Actually, it happens with VTune that takes "MEM_LOAD_RETIRED.L1D_LINE_MISS.events" samples at the instruction _next_ to the one actually taking longer to execute, it is the way sampling works - it captures CS:EIP from the interrupt stack at the service routine and captured instruction pointer (EIP)points at that time to the next instruction. So it is not increment (incl) but indirect addressing reference of mov [movl -20(%rbp), %eax] is theissue.
This "incl", here l signifies of long type, as the basic instruction is "inc" suffixed by data type either "long (l), word(w), quad(q), etc." or simply "inc" which means single byte. The primary use of this "inc" is to implement the counter (s), by adding 1 to the destination operand (here its base pointer %rbp register).

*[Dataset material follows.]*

"shortest_distance_across_A": "The shortest distance between an atom of the substrate and one of the film.", "interface_dipole_eV": "How far joining raises the film's levels against the substrate's, from where a common vacuum level puts them."}, "search": ["the learned potential PET-MAD, with D3's dispersion, relaxed 32 placings, and has a work of separation of 0.34 J/m² for this one", "LaAlO₃ ends, before relaxing and in one cell of its face, in O, LaAlO at 1.3 Å, O₂ at 2.7 Å (the cut goes through a plane of O₂, and leaves it partly filled, with O)", "PrOI ends, before relaxing and in one cell of its face, in I, Pr at 1.9 Å", "the potential has no spin, and was given La in place of Pr"], "other_endings": [], "bonding": "shortest distance across 3.08 Å (I–O, the film's atom first); contacts within 1.17 times their covalent radii and 0.7 Å of both atoms' shortest: I–La 2.0 per nm² at 3.75–3.97 Å", "structure": {"cell_A": [[-7.55, 5.338, 0.0], [-3.775, -10.677, 0.0], [0.0, 0.0, 50.4]], "symbols": "O La Al O O O La Al O O O La Al O O O La Al O O O La Al O O O La Al O O O La Al O O O La Al O O O La Al O O O La Al O O O La Al O O O La Al O O O La Al O O O La Al O O O La Al O O O La Al O O O La Al O O O La Al O O O La Al O O O La Al O O O La Al O O O La Al O O O La Al O O O La Al O O O La Al O O O La Al O O O La Al O O O La Al O O O La Al O O O La Al O O O La Al O O O La Al O O O La Al O O O La Al O O O La Al O O I Pr O O Pr I I Pr O O Pr I I Pr O O Pr I I Pr O O Pr I I Pr O O Pr I I Pr O O Pr I I Pr O O Pr I I Pr O O Pr I I Pr O O Pr I I Pr O O Pr I I Pr O O Pr I I Pr O O Pr I", "substrate_atoms": 175, "positions_from_the_learned_potential_A": [[-5.66, -1.01, 7.0], [-7.55, -0.06, 7.96], [-5.66, -2.51, 8.07], [-7.55, -2.81, 7.9], [-5.66, -4.06, 9.21], [-5.66, -1.44, 9.52], [-7.55, -2.69, 10.71], [-5.66, 0.0, 10.68], [-7.55, 0.02, 10.68], [-5.66, -1.27, 12.09], [-5.66, -3.96, 11.97], [-7.55, -5.34, 13.36], [-5.66, -2.67, 13.36], [-7.55, -2.67, 13.36], [-5.66, -4.0, 14.69], [-5.66, -1.33, 14.69], [-7.55, -2.67, 16.03], [-5.66, -5.34, 16.03], [-7.55, -5.34, 16.03], [-5.66, -1.33, 17.36], [-5.66, -4.0, 17.36], [-7.55, -5.34, 18.7], [-5.66, -2.67, 18.7], [-7.55, -2.67, 18.7], [-5.67, -3.96, 20.08], [-5.66, -1.27, 19.96], [-7.55, -2.69, 21.35], [-5.66, -5.34, 21.37], [-7.55, -5.32, 21.38], [-5.62, -1.46, 22.51], [-5.65, -4.09, 22.85], [-7.56, -5.38, 24.15], [-5.65, -2.54, 23.95], [-7.54, -2.79, 24.05], [-5.67, -1.09, 25.06], [-9.44, -6.35, 7.0], [-7.55, 5.28, 7.96], [-5.66, 2.82, 8.07], [-7.55, 2.53, 7.9], [-5.66, 1.28, 9.21], [-5.66, 3.9, 9.52], [-7.55, 2.65, 10.71], [-9.44, -5.33, 10.68], [-3.77, -10.66, 10.68], [-9.44, -6.61, 12.09], [-5.66, 1.38, 11.97], [-7.55, 0.0, 13.36], [-5.66, 2.67, 13.36], [-7.55, 2.67, 13.36], [-5.66, 1.33, 14.69], [-5.66, 4.0, 14.69], [-7.55, 2.67, 16.03], [-5.66, -0.0, 16.03], [-7.55, 0.0, 16.03], [-5.66, 4.0, 17.36], [-5.66, 1.33, 17.36], [-7.55, 0.0, 18.7], [-5.66, 2.67, 18.7], [-7.55, 2.67, 18.7], [-5.67, 1.38, 20.09], [-9.43, -6.61, 19.96], [-7.55, 2.64, 21.36], [-5.66, 0.0, 21.38], [-7.54, -0.0, 21.39], [-5.66, 3.88, 22.53], [-5.66, 1.26, 22.88], [-7.52, -0.05, 24.17], [-5.66, 2.82, 23.99], [-7.56, 2.57, 24.11], [-9.43, -6.39, 25.08], [-1.89, -1.01, 7.0], [-3.77, -0.06, 7.96], [-1.89, -2.51, 8.07], [-3.77, -2.81, 7.9], [-1.89, -4.06, 9.21], [-1.89, -1.44, 9.52], [-3.78, -2.69, 10.71], [-1.89, 0.0, 10.68], [-3.77, 0.02, 10.68], [-1.89, -1.27, 12.09], [-1.89, -3.96, 11.97], [-3.77, -5.34, 13.36], [-1.89, -2.67, 13.36], [-3.77, -2.67, 13.36], [-1.89, -4.0, 14.69], [-1.89, -1.33, 14.69], [-3.77, -2.67, 16.03], [-1.89, -5.34, 16.03], [-3.77, -5.34, 16.03], [-1.89, -1.33, 17.36], [-1.89, -4.0, 17.36], [-3.77, -5.34, 18.7], [-1.89, -2.67, 18.7], [-3.77, -2.67, 18.7], [-1.87, -3.95, 20.08], [-1.9, -1.26, 19.95], [-3.78, -2.69, 21.33], [-9.43, -0.01, 21.37], [-3.77, -5.31, 21.36], [-1.91, -1.47, 22.5], [-1.87, -4.09, 22.86], [-3.76, -5.4, 24.07], [-1.9, -2.53, 23.95], [-3.77, -2.84, 24.12], [-1.93, -1.05, 25.03], [-5.66, -6.35, 7.0], [-7.55, -5.4, 7.96], [-5.66, -7.85, 8.07], [-3.77, 2.53, 7.9], [-1.89, 1.28, 9.21], [-5.66, -6.78, 9.52], [-3.78, 2.65, 10.71], [-5.66, -5.33, 10.68], [-7.55, -5.32, 10.68], [-5.66, -6.61, 12.09], [-5.66, -9.3, 11.97], [-3.77, 0.0, 13.36], [-5.66, -8.01, 13.36], [-3.77, 2.67, 13.36], [-1.89, 1.33, 14.69], [-5.66, -6.67, 14.69], [-3.77, 2.67, 16.03], [-1.89, 0.0, 16.03], [-3.77, 0.0, 16.03], [-5.66, -6.67, 17.36], [-1.89, 1.33, 17.36], [-3.77, 0.0, 18.7], [-5.66, -8.01, 18.7], [-3.77, 2.67, 18.7], [-5.66, -9.29, 20.08], [-5.66, -6.6, 19.95], [-3.78, 2.66, 21.35], [-1.89, -0.0, 21.38], [-3.77, 0.04, 21.37], [-5.64, -6.81, 22.5], [-1.88, 1.25, 22.87], [-3.79, -0.07, 24.11], [-5.66, -7.86, 23.96], [-3.76, 2.54, 24.14], [-5.64, -6.33, 25.0], [-9.44, -1.01, 7.0], [-3.77, -5.4, 7.96], [-9.44, -2.51, 8.07], [-3.77, -8.15, 7.9], [-9.44, -4.06, 9.21], [-9.44, -1.44, 9.52], [-3.78, -8.03, 10.71], [-1.89, -5.33, 10.68], [-3.77, -5.32, 10.68], [-9.44, -1.27, 12.09], [-9.44, -3.96, 11.97], [0.0, 0.0, 13.36], [-9.44, -2.67, 13.36], [-3.77, -8.01, 13.36], [-9.44, -4.0, 14.69], [-9.44, -1.33, 14.69], [-3.77, -8.01, 16.03], [-9.44, -5.34, 16.03], [0.0, 0.0, 16.03], [-9.44, -1.33, 17.36], [-9.44, -4.0, 17.36], [0.0, 0.0, 18.7], [-9.44, -2.67, 18.7], [-3.77, -8.01, 18.7], [-9.43, -3.95, 20.09], [-9.43, -1.26, 19.94], [-3.78, -8.04, 21.34], [-9.44, -5.34, 21.38], [-3.78, -10.67, 21.37], [-9.48, -1.48, 22.48], [-9.45, -4.1, 22.87], [-7.56, 5.27, 24.15], [-9.44, -2.54, 23.94], [-3.78, -8.15, 24.16], [-9.4, -1.07, 25.0], [-7.08, -1.13, 43.4], [-6.14, 1.54, 41.47], [-5.2, -0.24, 40.24], [-8.03, 0.66, 40.27], [-7.09, -1.12, 39.04], [-6.15, 1.54, 37.16], [-7.09, -1.13, 33.96], [-6.14, 1.55, 32.08], [-5.21, -0.23, 30.84], [-8.02, 0.65, 30.86], [-7.08, -1.12, 29.63], [-6.18, 1.49, 27.55], [-8.97, -6.46, 43.4], [-8.03, -3.79, 41.47], [-7.08, -5.57, 40.24], [-9.92, -4.68, 40.27], [-8.98, -6.46, 39.04], [-8.03, -3.79, 37.16], [-8.98, -6.46, 33.96], [-8.03, -3.79, 32.08], [-7.09, -5.57, 30.84], [-9.91, -4.69, 30.87], [-8.97, -6.46, 29.63], [-7.98, -3.79, 27.6], [-3.31, -8.24, 43.4], [-2.36, -5.57, 41.47], [-8.97, -2.01, 40.24], [-4.25, -6.46, 40.27], [-3.31, -8.24, 39.04], [-2.37, -5.57, 37.16], [-3.31, -8.24, 33.96], [-2.37, -5.57, 32.08], [-8.96, -2.02, 30.83], [-4.26, -6.46, 30.9], [-3.32, -8.24, 29.68], [-2.47, -5.53, 27.82], [-5.2, -4.68, 43.4], [-4.25, -2.01, 41.47], [-3.31, -3.79, 40.24], [-6.14, -2.9, 40.27], [-5.2, -4.68, 39.04], [-4.26, -2.01, 37.16], [-5.2, -4.68, 33.96], [-4.26, -2.01, 32.08], [-3.31, -3.79, 30.88], [-6.15, -2.9, 30.87], [-5.2, -4.68, 29.67], [-4.19, -2.0, 27.79], [-1.42, -2.9, 43.4], [-0.48, -0.23, 41.47], [-7.08, 3.32, 40.24], [-2.37, -1.12, 40.27], [-1.43, -2.9, 39.04], [-0.48, -0.24, 37.16], [-1.43, -2.9, 33.96], [-0.48, -0.23,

In "Intel-64 and IA-32 Arch. Software Developer's Manual", you will only find information about the basic instructions, which means "inc" but not its type, incl.
Could you quote the SAV chosen for MEM_LOAD_RETIRED.L1D_LINE_MISS.events?
Use the Precise Events to focus on instructions which makes high LI & L2 misses, also check which instructions is causing Branch mis-predictions.
If I happen to see your asm code, it seems you have compiled the applications without any optimization flags(-On), any reasons for doing so?
Could you try compiling your application with O3 or O2 and let the code use SSE stack rather x87 stack.